If we add to the above that during the war the population of Japan and Russia was 45 million and 140 million people, respectively, then it becomes clear why already in the spring of 1905 the Land of the Rising Sun persistently asked for peace.
In light of all this, both the Japanese victory in the war and our supposedly “crushing” and “shameful” defeat are nothing more than political speculation, a malicious myth.
NOT AN INCH OF LAND, NOT A RUBLE OF REPARATIONS
The Battle of Mukden and the naval battle in the Tsushima Strait are entrenched in the public consciousness as the main events of the "lost" war with Japan. However, Mukden was not a rout, and Tsushima did not play a major role, since the fate of the campaign was decided on land.
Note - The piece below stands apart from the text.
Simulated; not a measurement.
{"film": "amorphous In–Ga–Zn oxide (In:Ga:Zn = 2:1:2)", "defect": "one or two trapped holes", "series": "Trapped holes in amorphous In–Ga–Zn oxide (In:Ga:Zn = 2:1:2), from site to site", "method": "Plane-wave PAW DFT in our DFT code, at the one k-point (¼, ¼, ¼) and at the film's own fixed lattice. r²SCAN found the structures, with the middle of a smooth cutoff at 330 eV in the searches and then at 540 eV. HSE06, DD-PBE0 and HISS are single points at those structures, at 510 eV. DD-PBE0 has 1/ε∞ = 0.265 of exact exchange, by the film's calculated ε∞, and HISS is a double range-separated hybrid. An even number of electrons was relaxed without spin, and then tested for a lower magnetic state in r²SCAN, but not in the hybrids. \"HSE06, relaxed\" is no single point, but has each structure converged again in HSE06. At each charge DFT relaxed starting structures about the site. Where a first round of those gave a form of the wanted sort, with an even number of electrons, a learned potential proposed more. The lowest form of that sort was taken, which needn't be the lowest in the cell. Where hops were searched, it then settled, step by step, into any lower minimum that it reaches, with its charge kept, over less than 0.2 eV or before any hop. The film wasn't annealed about it. No atom comes or goes, and charge 0 is the perfect film. At +2 two O are bonded, as a peroxide. The first starts lay within about 3.5 Å of the chosen O, and were followed wherever they relaxed to. At +1 one hole is trapped, within 4.2 Å of the chosen O, and may lie on other atoms. A single hole counts as trapped if two atoms have at least 0.45 of its spin in r²SCAN, by Hirshfeld's moments. r²SCAN tends to spread a hole, and to distort the film too little about it. It may find none where a hybrid would, and the hybrids' single points may bind one too weakly. That, or a missed form, would make the correlation energy U too low. So a hole was also relaxed in HSE06 directly, with the metals pushed back from one O near the defect, and the spin set there. It began from r²SCAN's lowest minimum, or from the form with no hole, and r²SCAN's starts may include its result. In \"HSE06, relaxed\", levels and comparisons between sites take the lower of the two forms, unless that hole went over 4.2 Å away. Where it's over 0.1 eV the lower, those comparisons leave out the other methods' values that involve this charge, as a film's means always do. They leave out those values in every method where HSE06's hole didn't stay at the defect, and r²SCAN's lies over 0.2 eV above one that spread or went elsewhere. A formation energy has the Fermi level at the same method's conduction edge and has Kumagai and Oba's correction for a charge's images. A level (q/q′) is the Fermi level at which those charges' lowest forms tie. Unless they say otherwise, levels are counted from the same method's conduction edge in the perfect cell, with its atoms at rest, so a positive one is in the band. The valence edge is that cell's highest filled level, and a level under it means that the holes would rather be in the band. Two charges' forms may lie at different places, and what is calculated from both then includes the energy of that move. The edges are from a 2×2×2 mesh through Γ. Electrons that spread over more than a quarter of the atoms are the band's, and give no value. Atoms' charges and spins, lengths and harmonic wavenumbers are r²SCAN's, the last with all but the defect's own atoms held. A free energy adds the ideal gases, those atoms' modes and an O₂'s spin states, less the chosen O's three modes for each O of the film that those atoms include or replace, and no other change in the film's vibrations or edges. To see whether the glass itself had relaxed, each of r²SCAN's forms was undone and relaxed, which can miss a gain. A form one hop away wasn't, and may include one. It's the end of a hop that was recorded, and others may end lower. In, Ga and Zn count as bonded to O, F or N within 2.65, 2.35 and 2.5 Å, and to Cl within 0.35 more. Two anions are bonded within 2.1 Å, or 2.3 with Cl. A metal's count of O leaves out an added O₂. Its bond to O is broken or made if it passes that length by 0.15 Å on both sides. Coordinates are in Å from the middle of the defect's anions, or from the O that has most of a lone hole, as are a form's distances to the chosen site and to other forms. The film's change leaves out any atom that is added or taken out, with its bonds.", "film's_making": "The film is modelled by 7 cubic, periodic and stoichiometric cells of 161 atoms, with no surface and no hydrogen of their own. A learned potential cooled each from a melt, at 10 K/ps from 1,900 to 700 K, at no pressure. 1 more of this film's cells was dropped for beginning to crystallise. r²SCAN relaxed the cells to zero pressure, though a cube keeps a shear stress of about 1 GPa, and aged them: it put a vacancy (neutral, and +2) or a proton at each O, or a hydride beside each metal atom, relaxed, undid that and relaxed again, and kept any form that was over 0.04 eV lower with no O–O or metal–metal bond. A wider search can still find lower ones. A sputtered or ALD film isn't made so, and its structure may differ.", "known_errors": "At 30 sites of ten such defects in three compositions, r²SCAN's search was repeated with up to twice the starts and other random shakes. Of their 55 forms, 51 kept their energy within 0.05 eV. The other four differed by 0.3 to 0.5 eV (20 to 35% of r²SCAN's mean gap), two each way, so a search can miss a lower form. In cells four times as large, relaxed again in r²SCAN at the lower cutoff and with no new search, 55 formation energies moved by 0.13 eV, and 39 levels by 0.12 (root mean squares; both about 9% of that gap). Those of charged added O, of two holes and of two trapped electrons moved by up to 0.5. One lone hole spread further there. At the same structures, 16 r²SCAN levels differed in VASP by 0.04 eV, and 47 formation energies by 0.08 (root mean squares; 3 and 6% of that gap). From each method's conduction edge, 27 two-electron levels of added O, and of N, F or Cl in an O's place, lay on average 0.60 eV higher in r²SCAN than in the RPA with G₀W₀'s edge, and 0.42 higher in HSE06 (20 and 14% of G₀W₀'s gap). DD-PBE0's and HISS's differed from the RPA's by 2 and 4% of it (root mean squares).", "lab_check": "No energy or level of this defect in an amorphous film was compared with a measurement, so those and their trends with composition are unchecked. We found no sound measured energy of a peroxide of In, Ga or Zn. In crystals, the enthalpies of making Li₂O₂, SrO₂ and BaO₂ from their metals' oxides and O₂ were compared with measured ones, at 298 K and with r²SCAN's harmonic modes. HSE06's were too high by 0.29 eV for each added O (a root mean square; 49% of their size), which misses our bar of 0.2 eV, DD-PBE0's by 49%, HISS's by 41% and r²SCAN's by 27%. HSE06's changes between metals were off by 17% of the measured changes, within our bar of 50%. In crystalline β-Ga₂O₃ a spin resonance is put down to a hole that traps itself on one O, though that is disputed. r²SCAN's search found none there, which is a miss. HSE06's direct relaxation was added after that, and so doesn't count, but traps one, with its level 0.14 eV (3% of the gap) over the valence edge. HSE06's gap of amorphous InGaZnO₄ is 21% under measured ones, and DD-PBE0's and HISS's are 8 to 9% over.", "cell": {"atoms": "In28 Ga14 Zn28 O91", "side_Å": 12.82, "film's_density_g/cm³": 6.03}, "site": "cell 6, site 80, an O that was chosen for having the largest share of its cell's highest filled level in r²SCAN", "that_O_in_the_perfect_film": {"its_metals_(and_how_many_O_each_has)": "Zn at 1.98 Å (4 O), In at 2.13 Å (6 O), In at 2.14 Å (5 O)", "Bader_charge_e": -1.31, "electron's_potential_energy_over_the_mean_at_O_eV": 0.95, "atoms_within_3.5_Å_of_it_xyz": "O 0.00 0.00 0.00; Zn 0.79 0.04 -1.82; In -0.41 -2.09 0.13; In -0.01 2.12 0.29; In -1.06 -0.06 2.46; O 0.40 2.04 -1.80; O -2.48 -0.78 1.09; O 1.37 -2.33 -0.88; O -0.03 -1.86 2.20; O 2.69 -0.20 1.33; O -0.54 1.93 2.27; O -0.57 -0.89 -2.98; O -2.02 2.69 0.01; In -3.21 0.99 0.29; O 2.87 -0.15 -1.95; Zn 1.86 -1.42 2.57"}, "cell's_gap_eV": {"r²SCAN": 1.3, "HSE06": 2.38, "DD-PBE0": 3.22, "HISS": 3.32, "HSE06, relaxed": 2.44}, "calculated_static_permittivity_in_the_correction": 13.2, "charges": [{"charge": "+2", "starting_structures": "46", "it_is": "a peroxide ion", "bonds": ["O–O at 1.495 Å"], "its_anions": [{"atom": "O", "its_metals_(and_how_many_O_each_has)": "Zn at 1.98 Å (4 O), In at 2.30 Å (6 O)", "Bader_charge_e": -0.68}, {"atom": "O", "its_metals_(and_how_many_O_each_has)": "Ga at 1.96 Å (4 O), In at 2.15 Å (5 O)", "Bader_charge_e": -0.71}], "from_the_chosen_site_Å": 2.63, "film's_change": {"furthest_move": "O by 1.91 Å", "move_over_0.5_Å": "1 O, 1 In and 1 Zn", "bonds_broken": "1 In–O and 1 Zn–O", "bonds_made": "2 In–O and 1 Zn–O"}, "atoms_within_3.5_Å_xyz": "O 0.16 0.35 0.64; O -0.16 -0.35 -0.64; In -2.24 -0.60 -0.19; Ga 0.22 0.81 -2.17; Zn 1.81 1.43 0.44; In 0.14 -1.21 2.34; O -1.60 -1.96 1.40; O 1.88 1.50 -1.69; O -2.66 1.20 0.69; O 2.05 -1.54 1.64; O -0.88 2.25 -1.88; O 2.39 -1.75 -1.34; O 1.05 3.09 0.98; Ga 2.18 -2.71 0.21", "its_own_atoms'_wavenumbers_cm⁻¹": [850, 536, 432, 342, 288, 205], "formation_energy_eV": {"r²SCAN": 1.8, "HSE06": 2.18, "DD-PBE0": 2.91, "HISS": 3.03, "HSE06, relaxed": 2.24}, "of_which_the_images'_correction_in_r²SCAN_eV": 0.44}, {"charge": "+1", "starting_structures": "11", "atoms_with_at_least_0.1_of_the_hole's_spin": [{"atom": "O", "its_metals_(and_how_many_O_each_has)": "Zn at 2.01 Å (4 O), In at 2.19 Å (6 O), In at 2.48 Å (5 O)", "Bader_charge_e": -0.82, "spin": 0.76}, {"atom": "O", "its_metals_(and_how_many_O_each_has)": "Zn at 1.96 Å (4 O), In at 2.02 Å (4 O), In at 2.13 Å (5 O)", "Bader_charge_e": -1.22, "spin": 0.1, "from_the_first_Å": 2.62}], "from_the_chosen_site_Å": 0.2, "film's_change": {"furthest_move": "In by 0.93 Å", "move_over_0.5_Å": "1 In", "bonds_broken": "1 In–O", "bonds_made": "2 In–O"}, "atoms_within_3.5_Å_xyz": "O 0.00 0.00 0.00; Zn 0.70 0.31 -1.86; In -0.49 -2.14 0.03; In -1.09 0.17 2.22; O 2.36 -0.05 1.13; O -2.46 -0.57 0.79; O -0.17 -1.73 2.10; O 0.26 2.23 -1.68; O 1.31 -2.31 -0.95; O -0.69 2.18 2.04; O -0.65 -0.70 -2.99; In -0.15 3.18 0.32; Zn 1.72 -1.31 2.49; In 3.06 -1.44 -0.32; O 2.74 -0.03 -2.03", "formation_energy_eV": {"r²SCAN": 1.18, "HSE06": 1.53, "DD-PBE0": 1.89, "HISS": 1.91}, "of_which_the_images'_correction_in_r²SCAN_eV": 0.12, "the_hole_as_it_relaxed_in_HSE06_directly,_with_that_method's_lengths_and_spins": {"atoms_with_at_least_0.1_of_the_hole's_spin": [{"atom": "O", "its_metals_(and_how_many_O_each_has)": "Zn at 2.02 Å (4 O), In at 2.19 Å (5 O), In at 2.55 Å (5 O)", "spin": 0.85}], "from_the_chosen_site_Å": 0.23, "from_the_other_charges'_forms_Å": {"+2": 2.6}, "film's_change": {"furthest_move": "In by 0.93 Å", "move_over_0.5_Å": "1 In and 1 O", "bonds_broken": "1 In–O and 1 Ga–O", "bonds_made": "2 In–O"}, "formation_energy_eV": {"HSE06, relaxed": 1.53}}}], "between_the_charges'_forms_in_r²SCAN_Å": {"+2 and +1": 2.7}, "levels_from_the_conduction_edge_eV": {"(+2/0)": {"r²SCAN": -0.9, "HSE06": -1.09, "DD-PBE0": -1.45, "HISS": -1.51, "HSE06, relaxed": -1.12}, "(+2/+1)": {"r²SCAN": -0.62, "HSE06": -0.65, "DD-PBE0": -1.02, "HISS": -1.12, "HSE06, relaxed": -0.72}, "(+1/0)": {"r²SCAN": -1.18, "HSE06": -1.53, "DD-PBE0": -1.89, "HISS": -1.91, "HSE06, relaxed": -1.53}}, "those_levels_over_the_valence_edge_eV": {"(+2/0)": {"r²SCAN": 0.4, "HSE06": 1.29, "DD-PBE0": 1.77, "HISS": 1.81, "HSE06, relaxed": 1.32}, "(+2/+1)": {"r²SCAN": 0.68, "HSE06": 1.73, "DD-PBE0": 2.2, "HISS": 2.21, "HSE06, relaxed": 1.73}, "(+1/0)": {"r²SCAN": 0.12, "HSE06": 0.85, "DD-PBE0": 1.34, "HISS": 1.41, "HSE06, relaxed": 0.92}}, "correlation_energy_U,_the_second_electron's_level_less_the_first's_eV": {"r²SCAN": -0.55, "HSE06": -0.88, "DD-PBE0": -0.86, "HISS": -0.79, "HSE06, relaxed": -0.81}, "repeats": [{"method": "r²SCAN in VASP 6.6.1, with its usual PAW potentials (In_d, Ga_d, Zn and O), at 600 eV and at the same k-point and structures. Where a filled level lies within 0.5 eV of the conduction edge, the lower of a singlet and a triplet is taken. A charged cell's PBEsol start warns of BRMIX, as it begins from neutral atoms. The gases, the alignment, the gap and the edge are VASP's own, the last two from a run at Γ alone.", "cell's_gap_eV": 1.27, "formation_energy_by_charge_eV": {"+2": 1.79}}], "notes": ["At charge +1, relaxing in HSE06 led to another structure, with a move of 0.6 Å, so that has no value.", "At charge +1, the film doesn't go back once the defect is undone, but in r²SCAN stays 0.23 eV over where it began."], "note_on_the_runs": "A run of rough relaxations has up to four, with the time of all and the steps of the longest.", "run_times": ["rough r²SCAN relaxations of a search, in our DFT code, 25 runs (161 atoms): 149 to 2,270 s each on 4 vCPUs (AMD EPYC, Intel Xeon).", "relaxations with a learned potential, and not DFT (161 atoms): 7 s on one shared H100.", "r²SCAN relaxation and single point, in our DFT code, 4 runs (161 atoms): 188 to 327 s each on 8 vCPUs (AMD EPYC, Intel Xeon).", "single points in HSE06, DD-PBE0, HISS, with the search for lower states, in our DFT code, 2 runs (161 atoms): 59 to 140 s each on one H100.", "HSE06 relaxation and single point, in our DFT code, 3 runs (161 atoms): 39 to 69 s each on one H100.", "r²SCAN force constants by finite differences, in our DFT code, 2 runs (161 atoms): 229 to 355 s each on 8 vCPUs (AMD EPYC).", "r²SCAN relaxation and single point, in our DFT code (161 atoms): 12 s on one H200.", "rough r²SCAN relaxations of a search, in our DFT code (161 atoms): 39 s on 8 vCPUs (AMD EPYC).", "single points in HSE06, DD-PBE0, HISS, with the search for lower states, in our DFT code (161 atoms): 44 s on one H200.", "HSE06 relaxation and single point, in our DFT code (161 atoms): 20 s on one H200.", "single points in r²SCAN, HSE06, DD-PBE0, HISS, with the search for lower states, in our DFT code (161 atoms): 153 s on one H200.", "single points in HSE06, with the search for lower states, in our DFT code (161 atoms): 38 s on one H200."]}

All the retreats of the Russian army have a simple explanation: the numerical superiority of the Japanese, not only in the initial phase of the war, when their army had a huge strategic advantage and a threefold superiority in forces, but also in the subsequent period (Liaoyang, Mukden), when this superiority was maintained despite the arrival of reinforcements from the European part of Russia throughout 1904.
The very fact that offensive operations require a significant superiority in forces (and all the Japanese battles were offensive in nature) proves that they had such an advantage up until Mukden. Under these conditions, the strategy of retreating and avoiding a decisive battle until the Russian forces had gained an undoubted advantage was completely justified.
The build-up of these forces proceeded at a rapid pace from the beginning of 1905.
Our combat power grew rapidly, while Japan's steadily declined. Our defeats were conditional, if not imaginary: the Russian Manchurian armies were never surrounded and destroyed. While "losing" individual battles, Russia won the war as a whole.
This explains why Tokyo eventually asked for peace, and its Western patrons (England, the USA) did everything to ensure that peace was achieved as quickly as possible. In Portsmouth, Russia essentially spoke to its enemy from a position of strength. Nicholas II's concessions were minimal: not an inch of Russian land (except for half of the already lost Sakhalin), not a ruble of reparations.
It is not without reason that in Japan the results of the war were perceived as a defeat. It would have been even more crushing (in view of the changed balance of forces) if internal and external enemies had not managed to ignite revolutionary unrest in the rear of warring Russia. But this is a separate topic.